● **What the exercise asks**
According to the article on mobile gambling, how many 3210 handsets did Nokia sell?

● **Source passage**
····················

Mobile Gambling: A Gambler In Every Home?

Mobile gambling encompasses roulette, slots, blackjack, poker and sports betting, with wagers put on at the swipe of a finger within minutes of signing up to an online casino, and full HD graphics are now the norm.

Once upon a time, the closest gambling and telephones had in the way of a meaningful partnership was using your phone to contact your bookie on a Saturday afternoon to back a few winners in that day's races.

Today, however, gambling and your smartphone are having a torrid love affair.

Mobile gambling encompasses roulette, slots, blackjack, poker and sports betting, with wagers put on at the swipe of a finger within minutes of signing up to an online casino, and full HD graphics are now the norm.

Mobile gambling, as opposed to gaming (sorry, Call of Duty fans, we don't mean you) is big business, and with the exponential rise in smartphone technology, so the range of software and gaming apps on offer to gamblers new and old is staggering.

FROM SNAKE TO SLOTS

The ability to download games has taken the evolution of mobile gaming into uncharted territory. While Angry Birds sets records for mobile downloads, online betting sites are catching up.

Since Nokia sold 160 million 3210 handsets with a clumsy but addictive game called Snake that sawoffice workers the world over wasting valuable man-hours, the processing power of phones today means the complexity of games has grown year on year.

14 years since those early phones - past Nokia's first smartphone and HTC's first 3G phone, the Universal - today's best smartphones are powerhouses of gaming, packed with multi-core processors and sophisticated graphics chips, plus tonnes of memory and hi-res touch-screens, meaning you can get even more spins of the roulette wheel at the tap of a screen.

····················

● **Raw data**

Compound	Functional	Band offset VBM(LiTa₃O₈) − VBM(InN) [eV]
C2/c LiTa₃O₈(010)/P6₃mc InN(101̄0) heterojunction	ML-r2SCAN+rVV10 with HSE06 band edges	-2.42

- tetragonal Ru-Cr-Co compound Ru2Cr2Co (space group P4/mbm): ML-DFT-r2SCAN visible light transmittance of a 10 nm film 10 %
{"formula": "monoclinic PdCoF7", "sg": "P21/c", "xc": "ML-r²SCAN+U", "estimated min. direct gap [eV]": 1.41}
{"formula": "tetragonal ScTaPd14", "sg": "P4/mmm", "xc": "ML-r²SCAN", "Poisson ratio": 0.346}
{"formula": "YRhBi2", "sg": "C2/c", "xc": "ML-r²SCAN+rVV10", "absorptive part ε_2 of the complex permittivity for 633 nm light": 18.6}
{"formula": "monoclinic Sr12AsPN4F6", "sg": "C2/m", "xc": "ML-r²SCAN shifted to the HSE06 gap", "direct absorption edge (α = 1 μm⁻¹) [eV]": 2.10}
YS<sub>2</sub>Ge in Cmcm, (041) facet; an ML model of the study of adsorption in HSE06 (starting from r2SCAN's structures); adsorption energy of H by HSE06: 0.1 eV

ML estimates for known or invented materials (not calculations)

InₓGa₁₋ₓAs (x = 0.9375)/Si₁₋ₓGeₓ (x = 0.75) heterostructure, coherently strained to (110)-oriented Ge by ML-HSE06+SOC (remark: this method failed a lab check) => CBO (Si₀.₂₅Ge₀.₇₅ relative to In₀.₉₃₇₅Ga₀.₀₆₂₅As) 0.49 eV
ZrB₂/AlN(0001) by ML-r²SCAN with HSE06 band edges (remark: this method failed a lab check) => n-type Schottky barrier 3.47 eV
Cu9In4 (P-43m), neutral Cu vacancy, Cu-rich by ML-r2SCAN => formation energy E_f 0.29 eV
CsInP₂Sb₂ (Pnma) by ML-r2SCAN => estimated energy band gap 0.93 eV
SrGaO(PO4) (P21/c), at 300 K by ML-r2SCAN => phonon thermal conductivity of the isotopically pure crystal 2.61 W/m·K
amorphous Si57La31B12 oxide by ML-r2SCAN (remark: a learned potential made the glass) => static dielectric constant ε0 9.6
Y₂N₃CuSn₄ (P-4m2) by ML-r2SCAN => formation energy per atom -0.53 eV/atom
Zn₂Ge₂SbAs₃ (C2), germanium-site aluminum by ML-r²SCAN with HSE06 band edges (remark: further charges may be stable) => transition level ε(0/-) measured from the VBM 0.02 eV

····················

● **Exercise output**
160 million